November 16, 2013

An interview with Tim Ferriss

Tim Ferriss (his twitter and his blog) is the author of the successful book series The 4-Hour x, where x is Workweek, Body, or Chef. He's also and investor in and adviser to startups. This interview is from 2011 and it's one of the more relaxed interviews - Tim Ferriss and Kevin Rose are friends and have filmed themselves before in the Random Show.

Lessons learned
  • The entrepreneur Elon Musk (will be featured in a future Foundation interview) said, "If you could explain the why of things then that makes a huge difference to peoples motivation." This was a lesson a young Tim Ferriss learned when he refused to learn the alphabet because he didn't understand why he needed it. But his teacher explained why and Tim Ferriss became an alphabet expert.

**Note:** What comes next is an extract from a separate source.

sticking probabilities; an electron probably moves on adsorption; an upper limit; from a constrained structure, not a true saddle; one patch of a glass that a learned potential made; the adsorbed molecule is an ion; with estimated vibrations) => Arrhenius activation energy of the surface reaction starting from the adsorbed state at 250 °C 0.92 eV, log10 k_fwd (k_fwd in s⁻¹, adsorbed reactant) at 250 °C 1.7
gaseous InH3(OMe2), name: (dimethyl ether)trihydridoindium by ωB97M-V//ωB97X-D3(BJ) (remark: DFT may falsely share the charge between the ion's pieces) => ΔE_relax (cation, neutral geometry → rearranged cation geometry) -1.32 eV
the reaction CH2CC* → CHCC* + H* on Si-terminated CoSi2(111) by optB88-vdW//rev-vdW-DF2 (remark: the same calculation in rev-vdW-DF2 missed its lab check) => Ea from the adsorbed reactant 1.16 eV
amorphous WO3 with 4.1 OH/nm² (model of the native oxide on W), reaction Ru(dmbd)(CO)3 → C9H9O3Ru* + H* (by C-H scission; Ru(dmbd)(CO)3 = tricarbonyl(2,3-dimethylbutadiene)ruthenium), 1.46 nm² supercell, gas pressure 10 Pa by transition-state theory on rev-vdW-DF2//r2SCAN+rVV10 (remark: this method missed its lab check on sticking probabilities; one patch of a glass that a learned potential made; the product can fall back, so it assumes a further step that takes 1 s; with estimated vibrations) => log₁₀ of the net reaction rate per surface site (s⁻¹) at 150 °C, side reactions ignored -26.4, log₁₀ of the net reaction rate per surface site (s⁻¹) at 250 °C, side reactions ignored -24.2, log₁₀ of the net reaction rate per surface site (s⁻¹) at 350 °C, side reactions ignored -22.8, log₁₀ of the net reaction rate per surface site (s⁻¹) at 450 °C, side reactions ignored -21.7
reaction Rh(CH2CHCHCH2)(Cp)* → Rh(cyclo[CCHCHCHCH])(CH2CHCHCH2)* + H* on Rh(211) by harmonic transition-state theory on RPBE//rev-vdW-DF2 => log10 of the forward rate constant in s⁻¹ at 200 °C 7.6, log10 of the forward rate constant in s⁻¹ at 300 °C 8.5, log10 of the forward rate constant in s⁻¹ at 400 °C 9.2, log10 of the reverse rate constant in s⁻¹ at 300 °C, per site at unit coverages -1.1, log10 of the reactive sticking coefficient at 300 °C 0.0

  • Tim Ferriss really knows how to sell and he learned how to sell by working for a company as a sales guy. 
  • A common misconception about Tim Ferriss is that he doesn't want to work more than 4 hour each week, but the book The 4-Hour Workweek is a book about productivity. The idea is that you will become 10 times as productive as you were before you read the book (and didn't apply any of the techniques from the book).

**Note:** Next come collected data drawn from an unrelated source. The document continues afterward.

Simulation summary

According to hybrid DFT (HSE06), InAg$_{3}$ (Pmmm, No. 47) (remark: doubtful: it includes the strain energy of another functional's geometry) has a formation enthalpy of 0.0 eV atom⁻¹.

According to hybrid DFT (HSE06), Ta5Re (P4/mmm) (remark: without LO-TO splitting) has an ω$_{max}$(Γ) of 195 cm⁻¹.

According to hybrid DFT (HSE06), InGa3P3As (R3m) (on the lattice of InGa3P3Sb) has a calculated lowest direct band-gap energy E$_{dir}$ of 1.197 eV.

According to DFT-LDA, Zn$_{3}$Se$_{2}$Te (Imm2, No. 44) has a bulk modulus K of 65 GPa.

According to DFT (r2SCAN), ThSi2-type YSi$_{2}$ ((110) plane strained biaxially by +3%, remaining dimensions unchanged) has a lowest zone-center optical phonon frequency (negative if imaginary) of 91.33 cm⁻¹.

At the DFT (r2SCAN) level, ordered Sc$_{0.8}$In$_{0.2}$N (Immm, No. 71) shows a V/N of 12 Å³ per atom.

At the HISS level, Ba$_{2}$CaSbBr$_{2}$Cl (P4/mmm, No. 123) shows a calculated band-gap energy of 1.9 eV.

At the hybrid DFT (HSE06) level, NbW2CN2 (Cm) shows an electronic density of states near the Fermi level (within about 0.2 eV) of 0.262 states/eV per atom.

Calculated properties

crystal	symmetry	system	theory	remark	result
Zr6FeNi	Fmmm, No. 69	-	PBEsol	-	net magnetic moment μ 0.0 Bohr magnetons per atom
Ca9In4	I4/m	(101) surface, 4.9 Å film	LDA	doubtful: it includes the strain energy of another functional's geometry	surface energy σ 0.7 J/m²
Mn2Fe2Ni2Pd	Imm2, No. 44	-	MACE-MPA-0 (machine-learned potential)	-	formation energy per atom 0.0 eV atom⁻¹
TiNb2CN2	I4/mmm, No. 139	(110)-oriented surface, film thickness 6.5 Å	r2SCAN	-	surface energy σ 1.6 J/m²
Ga4Se3S	Cm	-	r2SCAN+D3(BJ)	-	calculated density 4.782 g/cm^3; mean nearest-neighbor separation 2.406 Å; unit-cell edge length a 16.09 Å; lattice parameter b 3.714 Å; lattice parameter c 6.424 Å; lattice parameter β (conventional cell) 97.56 degrees
InAl7PAs7	Cm, No. 8	neutral As-site vacancy (V(As)) (site 4 of 5), 32-atom simulation cell	PBEsol+D3(BJ)	doubtful	total spin magnetic moment of the cell 0.058 μB; maximum local spin moment 0.003 μB
tetragonal Rb2KInF6	-	Pb incorporated on the In sublattice (Pb(In)), site fraction 1/4	HSE06	-	calculated largest E_g near the Fermi energy 3.276 eV; calculated electronic gap between occupied and empty levels 1.468 eV; total spin magnetic moment of the cell 1 μB; maximum local spin moment 0.253 μB
K2AuI5	C2/m, No. 12	-	PBEsol	doubtful	CBM effective mass 0.10 m₀
Co4Pt5Cu	P4/mmm, No. 123	Fe incorporated on the Co sublattice (Fe(Co)) (site 2 of 2), 12.5% Fe doping	r2SCAN-L	-	density of states within about 0.4 eV of the Fermi energy 0.852 states/eV per atom; spin polarization ratio near the Fermi energy -52.54 %; total spin magnetic moment of the cell 19.77 μB; maximum local spin moment 3.134 μB
BaSr3Cu2	C2/m, No. 12	Pd incorporated on the Cu sublattice (Pd(Cu)) (site 2 of 2), site fraction 1/12	HSE06	-	density of states within about 0.4 eV of the Fermi energy 0.710 states/eV per atom
GaAl3As2Sb2	P3m1	(11-20) surface, 4.2 Å film	PBEsol	-	conduction band minimum below the vacuum level 3.8 eV
K3ZrNb2O9	P-3m1	-	HSE06	-	density of states within about 0.4 eV of the Fermi energy 0.336 states/eV per atom
Sr2MgAu4Ge3	P-4m2	Ag substituting for Au (site 1 of 3), 1 in 16	HSE06	-	ΔE_sub 0.3 eV
ScHfTi2Sb2	I4mm, No. 107	(100)-oriented surface, film thickness 3.9 Å	r2SCAN	-	calculated energy band gap 0.0 eV
ScNi	-	(110) film, about 9 Å thick	HSE06	-	calculated energy band gap 0.0 eV
ilmenite CdSnO3	R-3, No. 148	Ta incorporated on the Cd sublattice (Ta(Cd)), site fraction 1/8	r2SCAN-L	-	ΔE_sub -1.3 eV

  • Most entrepreneurs spend 100 percent of their time on the product and 0 percent of their time on marketing the product, and as a result they will probably fail. Tim Ferriss spends 80 percent of his time on the product and 20 percent of his time on marketing the product. (Read more: Tim Ferriss On How To Growth Hack A Book)

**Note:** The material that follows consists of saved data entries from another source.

ordered Rb0.5K0.5F3 [C2/m, monoclinic]
functional: r2SCAN
volume: 20 Å³ per atom

LiCrF4 [I4_1md, tetragonal]
functional: r²SCAN+U
magnetisation: 0.56 T

BaCu2Se2 [Fddd, orthorhombic]
functional: r2SCAN
electron mass (along c): 0.17 m_e
electron mass (along a): 0.21 m_e
electron mass (along b): 0.24 m_e

Sm3CuGeS7 [P63]
functional: HSE06
remark: 4f levels left out
calculated least direct gap: 2.90 eV

Nb4MoGe3 [I4/mcm, tetragonal]
functional: r2SCAN
interband ε2 (0.5 eV): 54
interband ε2 (0.75 eV): 46
interband ε2 (1 eV): 40
interband ε2 (1.25 eV): 32
interband ε2 (1.5 eV): 35
interband ε2 (2 eV): 26

TlCoVCl6 [C2, monoclinic]
functional: r²SCAN+U+rVV10 shifted to the HSE06 gap
refractive index at 589 nm (at 33° from a): 1.92
refractive index at 589 nm (along b): 1.95
refractive index at 589 nm (at 34° from c): 1.98

Cs3AlGe2O7 [C2/c, monoclinic]
functional: r²SCAN with spin–orbit coupling
valence spin splitting: 0.00 meV
valence spin splitting coefficient α: 0.00 eV Å
conduction spin splitting: 0.00 meV
conduction spin splitting coefficient α: 0.00 eV Å

K2CdZr(C2O4)4·8H2O [I-4, tetragonal]
functional: r²SCAN+rVV10
field gradient Vzz (Cd): 2.84 ×10²¹ V/m²
field gradient's asymmetry (Cd): 0.00
field gradient Vzz (Zr): -0.48 ×10²¹ V/m²
field gradient's asymmetry (Zr): 0.00
quadrupole coupling size (Zr): 2.05 MHz
highest NQR line (Zr): 0.616 MHz

K2Ir(NH3)Cl5 [Pnma, orthorhombic], 193Ir Mössbauer resonance
functional: r2SCAN
isomer shift against Ir metal (Ir): -1.87 mm/s

KHfPS5 [C2/m, monoclinic]
functional: r²SCAN+rVV10
quadrupole coupling size (Hf): 646 MHz
highest NQR line (Hf): 126 MHz
field gradient Vzz (P): -2.84 ×10²¹ V/m²
field gradient's asymmetry (P): 0.90

SrCa2Au2 [Cmc2_1, orthorhombic]
functional: r2SCAN
permittivity at 633 nm (ε1): -11
permittivity at 633 nm (ε2): 9.7

K2BeMnCl6 [R32, rhombohedral]
functional: HSE06
sizes of the largest moments within atomic spheres (Mn): 4.28 μB

TaFe2Pt8 [C2/m, monoclinic]
functional: r2SCAN
states at the Fermi level: 0.65 per eV per atom

Mn3Fe [Cmmm, orthorhombic]
functional: r2SCAN
plasma frequency: 3.14 eV
rms Fermi velocity: 2.86 ×10⁵ m/s
resistivity times mean free path: 15.8 ×10⁻¹⁶ Ω m²
lowest plasma frequency: 2.53 eV
highest plasma frequency: 3.90 eV
resistivity times mean free path along best axis: 9.15 ×10⁻¹⁶ Ω m²

Ni3Fe(PO4)4 [Pm, monoclinic]
functional: r²SCAN+U
log moment slope with log volume: 0.72
hydrostatic bulk modulus: 64.7 GPa

K4CuZn3F12 [I4/mmm]
functional: r²SCAN+U
field gradient Vzz (K): 0.194 ×10²¹ V/m²
field gradient's asymmetry (K): 0.78
quadrupole coupling size (K): 0.283 MHz
highest NQR line (K): 0.156 MHz
field gradient Vzz (Cu): 30.3 ×10²¹ V/m²
field gradient's asymmetry (Cu): 0.00

Rb2BeGeO4 [Fddd, orthorhombic]
functional: r2SCAN
energy above hull: 74 meV/atom
cohesive energy: 4.66 eV/atom
density: 3.88 g/cm³

hexagonal pentaniobium trisilicide
functional: r2SCAN
resistivity times mean free path along worst axis: 34.0 ×10⁻¹⁶ Ω m²

ordered CaIn0.5Ga0.5 [P4/mmm, tetragonal]
functional: r2SCAN
mean interband ε2 from 800 to 2500 nm: 13

Ti2FeRh [P4/mmm]
functional: r2SCAN
elastic constant (C11): 295 GPa
elastic constant (C12): 109 GPa
elastic constant (C13): 120 GPa
elastic constant (C33): 278 GPa
elastic constant (C44): 72.8 GPa
elastic constant (C66): 69.3 GPa

SrMg4Cu2 [P42/mnm]
functional: r2SCAN
interband ε2 (3 eV): 5.2
interband ε2 (5 eV): 1.8

Sc4GeC2S [P-6m2, hexagonal]
functional: r2SCAN
remark: metallic, and in good metals electrons carry most of the heat
bulk over shear modulus: 1.39
longitudinal sound speed: 7.66 km/s
transverse sound speed: 4.64 km/s
mean sound speed: 5.13 km/s
Debye temperature: 605 K
minimum lattice thermal conductivity: 1.5 W/(m K)

BaZn11Al [C2/m, monoclinic]
functional: r2SCAN
absorption of a small sphere in water (400 to 700 nm): 7.3 μm²/μm³
absorption of a small sphere in water (700 to 1350 nm): 2.4 μm²/μm³

cadmium selenide (CdSe) [P4_2/mnm, tetragonal]
functional: HSE06
calculated band gap: 1.7 eV
experiment: CdSe (P63mc): band gap 1.75 eV (n-type)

  • If you want to become a better writer, Tim Ferriss recommended the books On Writing Well, Simple and Direct, and Bird by Bird.
  • The 10 000 people rule. Try to write an article or book for 10 000 people. Never write an article and expect that everyone will like it - write for those 10 000 who will like it. If these 10 000 people like what you have written, they will spread it to 1 million people.
  • People are people and you have to accept it and adopt to it. Tim Ferriss had a chapter in his book on "breath holding," and despite the fact that he clearly wrote that it was dangerous, people didn't listen to him and got almost killed. I guess it can be translated to your startup that if people can mess something up - they will mess it up.
  • Life is short - so don't forget your family by focusing all your time on your company. Tim Ferriss uses Saturdays to regain perspective by not using any computer and he doesn't have email on his iPhone.  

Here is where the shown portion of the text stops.